Ugh, I already knew that.  I guess that’s what you get sometimes.  “I already knew that.”  I just wasn’t wise enough to remember.

7 thoughts on “Learning to Learn More Easily”

  1. I probably wouldn’t say this if this wasn’t my third such experience of the evening, but you know, white text on a black background is really hard to read. It feels so rude to point that out — as if I’m saying, yeah, you have a nice personality, but I need the beautiful girl — but the fact is, I am never going to know what you wrote here because it is physically uncomfortable to read. I’m sorry if you hate me for being crass enough to say so, but I always wonder if people know that they’re shooting themselves in the foot by making the reading experience miserable. (It’s okay if you’ve done it on purpose — I can sympathize with weeding out the uncommitted if you mostly write personal stuff. I just hope you’re doing it because you know that’s what you’re doing.)

  2. Um. I don’t think I understand.

    I love to learn. I love to learn that I was wrong about Pluto or that I was wrong about the way I process an emotion. That I didn’t actually know what “conflict” means or that I shouldn’t have trusted that source or that I’m defending something unfairly. And on and on. When I’m not actively being bamboozled or betrayed, generally I love the experience of hearing “No, it’s actually like this.”

    Because it means that a new perspective is ahead, and that I’ll be facing the world with more and greater knowledge. I don’t understand how this can be a terrible process, how someone could feel stupid about learning. Everyone learns all the time; it’s the nature of being alive, that there’s something new every day. Were you a piece of shit before you knew how to tie your shoes? Before you knew how to cook dinner?

    I think people who don’t doubt themselves tend to be narcissists or psychopaths, and even psychopaths learn from their practical mistakes.

    On another note, I tend to agree with Sarah Wynde. I read all my blogs on Google Reader, and I’m always unpleasantly surprised at the text when I actually surf over here to comment. Even the light blue of the text in the sidebar is preferable to searing white.
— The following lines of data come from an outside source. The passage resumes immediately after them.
# Approximate values from a learned model for known or invented materials

Formula; Space group; Theory; Hole effective mass m_h* [mₑ]
Na2CaMnAl2(PO4)2(OH)2F4; No. 2; ML-r2SCAN+U; 19.4
Rb2AlNb3O12; No. 166; ML-DFT-r2SCAN; 3.23
CsK5Cl6; No. 12; ML-r2SCAN+rVV10; 4.4
KNa2LiH4; No. 63; ML-DFT-r2SCAN; 2.53
Ba24Pt3ZrTi20O72; No. 156; ML-DFT-r2SCAN; 6.7
Na4La3CrTe8; No. 166; ML-DFT-r2SCAN; 0.77
C2H10BGa; No. 58; ML-r2SCAN+rVV10; 2.99
Cs3RbK2I6; No. 12; ML-r2SCAN+rVV10; 3.02
KAgS2O7; P-1; ML-DFT-r2SCAN; 9.4
Cs2LaPuSe4; No. 10; ML-r2SCAN+rVV10; 1.42
Mg3Si5As5P3; No. 88; ML-r2SCAN+rVV10; 0.95
potassium tetrachlorozincate; No. 11; ML-r2SCAN+rVV10; 1.98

    See? That’s new knowledge, that other people find it hard to read the text on your blog. Is it painful to have learned that?

  3. Katherine – okay, you learn differently. It sounds like you’re angry or confrontational at me for learning the way I do – what, can you argue me into feeling differently when I learn something? Pardon, but your response just came across as rude, and you generally aren’t, so I’m not sure what you’re getting at.

    I’m not talking about going, “Oh, Pluto, I was so wrong about you.” I’m talking about paradigm shifts, like the difference between Newtonian physics and relativity, but on a personal scale. “Everything you thought you were good at, you can no longer do that in the same way, if you want to get better.” Even Einstein had problems with paradigm shifts, Mr. “God does not play dice with the universe.”

    And again – the layout is for personal reasons, and I’m not willing to get rid of it yet. It’s not actually new knowledge; and again, you’re coming across as rude (as in, “Hey, you just admitted you feel weird about X, so I’m going to rub some X in your face”).

  4. My learning process is like that: questioning myself, beating on myself, researching by myself, asking others who have been there, done that. It was never like that in school. Learning was “here’s the content, memorize it, spit it back out in a test.” I never liked that kind of learning. It felt forced and boring. This kind of learning—I live for it. When I finally get over that hump and grow and realize I’ve grown, I feel like I’ve climbed a great mountain and could fly if I wanted to.

    I love it.

    I don’t think learning is ever easy—not when you’re learning by doing. I learn best this way, though; I’ve always had to get in the trenches before I can do something with skill. It was like that with my web design business, and it’s like that with my writing business. Already, a year later, I feel smarter. I feel more savvy. I still don’t have all the answers—I’m still learning.

    I get it.

    It’s a process that feels like the end of the world, until you’re through the process and are looking back.